— Work required —
In the text on struct padding and GCC's packed attribute, what output did the compiled code produce in one run?
[[ Page extract, beginning ]]
It is odd the example shows two bytes of padding between the a and b members, as these bytes are apparently not needed for padding if int32_t does not require four-byte alignment. The standard allows implementations to insert padding between members even if it is not needed for alignment, but implementations do not normally do that.

Overall, you should not give this too much concern. It is most likely an example that was not fully thought out.

However, one way this can arise is using GCC’s packed attribute:

  • struct myStruct is declared as shown in the example.
  • The C implementation normally requires int32_t to have four-byte alignment, so it lays out the structure with two bytes of padding between members a and b.
  • A further structure is declared:
struct foo
{
    char x[3];
    struct myStruct s;
} __attribute__((__packed__));

This declares foo to be packed, meaning the normal alignment requirement of its members is suppressed, and the members are packed into consecutive bytes with no padding. While this means the struct myStruct member s is put into consecutive bytes after x, internally it retains its original layout. It has to keep its original layout to be a proper struct myStruct even though its alignment requirement is suppressed. For example, if we executed this code:

struct myStruct m = { some initialization };
struct foo f;
memcpy(&f.s, &m, sizeof m);

then we would want the memcpy to reproduce m in f.s.

Compiling and this code:

#include <stdint.h>
#include <stdio.h>


int main(void)
{
    struct myStruct { char a[2]; int32_t b; int16_t c; };

    struct foo
    {
        char x[3];
        struct myStruct s;
    } __attribute__((__packed__));

    struct foo f;

    printf("%p\n", (void *) &f.s.b);
}

in a C implementation that normally requires four-byte alignment for int32_t produces output of “0x7ffee7e729f7” in one run, showing that the b member is at an address that is 3 modulo 4.
[[ Page extract, end ]]
[[ Supplied material, beginning ]]
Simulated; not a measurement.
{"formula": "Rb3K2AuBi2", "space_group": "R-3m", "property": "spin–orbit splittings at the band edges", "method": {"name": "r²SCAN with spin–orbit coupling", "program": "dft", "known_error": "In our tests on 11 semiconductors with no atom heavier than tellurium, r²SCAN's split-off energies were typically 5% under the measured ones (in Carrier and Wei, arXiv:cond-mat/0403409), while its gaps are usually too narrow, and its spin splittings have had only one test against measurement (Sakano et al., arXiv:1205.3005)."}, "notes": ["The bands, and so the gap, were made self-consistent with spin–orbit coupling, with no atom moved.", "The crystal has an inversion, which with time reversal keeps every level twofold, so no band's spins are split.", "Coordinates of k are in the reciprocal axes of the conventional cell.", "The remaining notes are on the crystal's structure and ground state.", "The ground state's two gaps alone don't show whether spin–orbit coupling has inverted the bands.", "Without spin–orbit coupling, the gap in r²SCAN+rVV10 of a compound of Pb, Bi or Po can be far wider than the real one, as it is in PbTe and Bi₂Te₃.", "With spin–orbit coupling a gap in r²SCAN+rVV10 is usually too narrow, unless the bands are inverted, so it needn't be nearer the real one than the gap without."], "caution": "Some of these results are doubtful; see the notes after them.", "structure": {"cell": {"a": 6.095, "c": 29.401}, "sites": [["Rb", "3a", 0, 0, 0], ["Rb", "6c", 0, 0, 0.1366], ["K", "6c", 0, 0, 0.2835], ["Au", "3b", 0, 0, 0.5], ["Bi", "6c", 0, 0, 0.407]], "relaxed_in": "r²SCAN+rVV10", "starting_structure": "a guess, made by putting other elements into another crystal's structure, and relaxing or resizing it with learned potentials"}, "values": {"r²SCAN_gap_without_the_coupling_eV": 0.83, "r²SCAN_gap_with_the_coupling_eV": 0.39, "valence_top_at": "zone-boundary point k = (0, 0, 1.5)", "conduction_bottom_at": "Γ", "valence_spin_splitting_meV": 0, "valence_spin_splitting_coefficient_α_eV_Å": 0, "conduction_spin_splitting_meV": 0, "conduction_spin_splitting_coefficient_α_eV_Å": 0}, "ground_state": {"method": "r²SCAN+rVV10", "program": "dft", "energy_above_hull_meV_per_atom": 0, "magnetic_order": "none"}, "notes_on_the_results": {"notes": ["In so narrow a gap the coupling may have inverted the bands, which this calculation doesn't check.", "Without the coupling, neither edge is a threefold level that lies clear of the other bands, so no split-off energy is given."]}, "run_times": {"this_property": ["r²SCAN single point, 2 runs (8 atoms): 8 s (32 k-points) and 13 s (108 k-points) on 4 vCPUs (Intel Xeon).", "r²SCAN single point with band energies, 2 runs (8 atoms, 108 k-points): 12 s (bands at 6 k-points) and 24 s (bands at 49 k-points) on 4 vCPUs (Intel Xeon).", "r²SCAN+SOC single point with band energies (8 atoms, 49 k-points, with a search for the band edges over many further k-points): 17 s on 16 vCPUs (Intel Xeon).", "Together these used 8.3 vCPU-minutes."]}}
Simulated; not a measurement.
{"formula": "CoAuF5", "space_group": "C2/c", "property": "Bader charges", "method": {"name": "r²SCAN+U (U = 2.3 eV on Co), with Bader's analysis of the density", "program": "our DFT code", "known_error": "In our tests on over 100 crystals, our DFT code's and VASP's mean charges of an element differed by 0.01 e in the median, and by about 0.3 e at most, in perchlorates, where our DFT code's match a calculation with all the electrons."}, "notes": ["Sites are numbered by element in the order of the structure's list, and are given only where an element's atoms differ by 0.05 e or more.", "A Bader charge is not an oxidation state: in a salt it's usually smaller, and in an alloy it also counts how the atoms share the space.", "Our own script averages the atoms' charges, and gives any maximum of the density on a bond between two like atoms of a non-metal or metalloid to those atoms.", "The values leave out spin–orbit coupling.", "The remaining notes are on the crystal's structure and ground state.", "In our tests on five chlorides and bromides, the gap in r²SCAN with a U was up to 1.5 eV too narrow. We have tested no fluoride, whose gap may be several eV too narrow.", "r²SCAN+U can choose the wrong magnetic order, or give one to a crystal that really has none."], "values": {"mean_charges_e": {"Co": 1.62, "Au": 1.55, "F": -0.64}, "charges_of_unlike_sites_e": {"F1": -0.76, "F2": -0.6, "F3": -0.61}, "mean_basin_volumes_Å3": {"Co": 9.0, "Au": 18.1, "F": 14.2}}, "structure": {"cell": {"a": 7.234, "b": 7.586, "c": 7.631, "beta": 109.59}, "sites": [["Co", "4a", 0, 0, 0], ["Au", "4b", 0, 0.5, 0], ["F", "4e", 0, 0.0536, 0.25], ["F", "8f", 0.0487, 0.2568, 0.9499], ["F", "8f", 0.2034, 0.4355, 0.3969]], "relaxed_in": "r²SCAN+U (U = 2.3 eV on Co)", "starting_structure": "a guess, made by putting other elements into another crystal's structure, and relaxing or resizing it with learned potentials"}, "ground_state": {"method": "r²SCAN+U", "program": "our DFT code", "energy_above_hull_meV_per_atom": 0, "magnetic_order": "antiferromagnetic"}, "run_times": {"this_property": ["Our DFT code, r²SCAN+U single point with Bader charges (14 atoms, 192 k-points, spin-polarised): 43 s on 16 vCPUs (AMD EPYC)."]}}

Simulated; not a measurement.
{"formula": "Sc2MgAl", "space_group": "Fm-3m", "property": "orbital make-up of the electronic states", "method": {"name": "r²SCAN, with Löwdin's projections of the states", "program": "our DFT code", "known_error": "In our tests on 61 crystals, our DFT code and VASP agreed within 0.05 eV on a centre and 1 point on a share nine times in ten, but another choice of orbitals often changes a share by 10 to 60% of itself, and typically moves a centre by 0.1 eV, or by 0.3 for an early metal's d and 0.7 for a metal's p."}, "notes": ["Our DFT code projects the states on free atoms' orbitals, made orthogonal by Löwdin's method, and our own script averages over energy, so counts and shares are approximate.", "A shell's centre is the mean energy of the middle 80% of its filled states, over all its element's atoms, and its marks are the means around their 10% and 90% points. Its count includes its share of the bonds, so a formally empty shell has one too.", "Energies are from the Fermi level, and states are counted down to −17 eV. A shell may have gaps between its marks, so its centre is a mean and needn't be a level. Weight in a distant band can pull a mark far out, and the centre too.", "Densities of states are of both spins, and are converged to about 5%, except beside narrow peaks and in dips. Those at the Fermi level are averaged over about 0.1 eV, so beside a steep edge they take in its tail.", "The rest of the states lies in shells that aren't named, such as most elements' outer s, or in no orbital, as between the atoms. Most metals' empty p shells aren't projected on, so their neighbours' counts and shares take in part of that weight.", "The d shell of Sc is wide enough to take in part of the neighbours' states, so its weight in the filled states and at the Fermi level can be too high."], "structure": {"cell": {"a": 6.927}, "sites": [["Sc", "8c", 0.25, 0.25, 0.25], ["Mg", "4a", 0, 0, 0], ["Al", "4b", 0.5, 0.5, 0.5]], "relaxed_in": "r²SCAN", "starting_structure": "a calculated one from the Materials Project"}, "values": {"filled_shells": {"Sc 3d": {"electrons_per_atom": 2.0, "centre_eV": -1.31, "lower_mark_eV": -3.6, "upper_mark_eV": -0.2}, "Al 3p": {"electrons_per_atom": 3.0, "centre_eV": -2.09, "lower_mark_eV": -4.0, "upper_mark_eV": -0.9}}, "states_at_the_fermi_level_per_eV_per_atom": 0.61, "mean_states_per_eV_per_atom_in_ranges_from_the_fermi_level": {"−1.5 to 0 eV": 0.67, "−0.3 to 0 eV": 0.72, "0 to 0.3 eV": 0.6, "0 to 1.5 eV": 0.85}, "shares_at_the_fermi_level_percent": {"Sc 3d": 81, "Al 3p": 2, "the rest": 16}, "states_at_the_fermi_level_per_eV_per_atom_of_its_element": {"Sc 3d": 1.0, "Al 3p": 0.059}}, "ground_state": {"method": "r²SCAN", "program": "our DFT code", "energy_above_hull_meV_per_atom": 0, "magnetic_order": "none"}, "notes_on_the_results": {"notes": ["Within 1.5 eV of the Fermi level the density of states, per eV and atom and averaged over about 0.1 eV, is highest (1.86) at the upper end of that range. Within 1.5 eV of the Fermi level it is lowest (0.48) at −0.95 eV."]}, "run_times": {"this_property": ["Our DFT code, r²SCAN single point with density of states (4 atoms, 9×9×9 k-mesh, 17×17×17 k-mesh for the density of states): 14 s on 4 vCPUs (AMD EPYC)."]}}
[[ Supplied material, end ]]
— Final answer —
0x7ffee7e729f7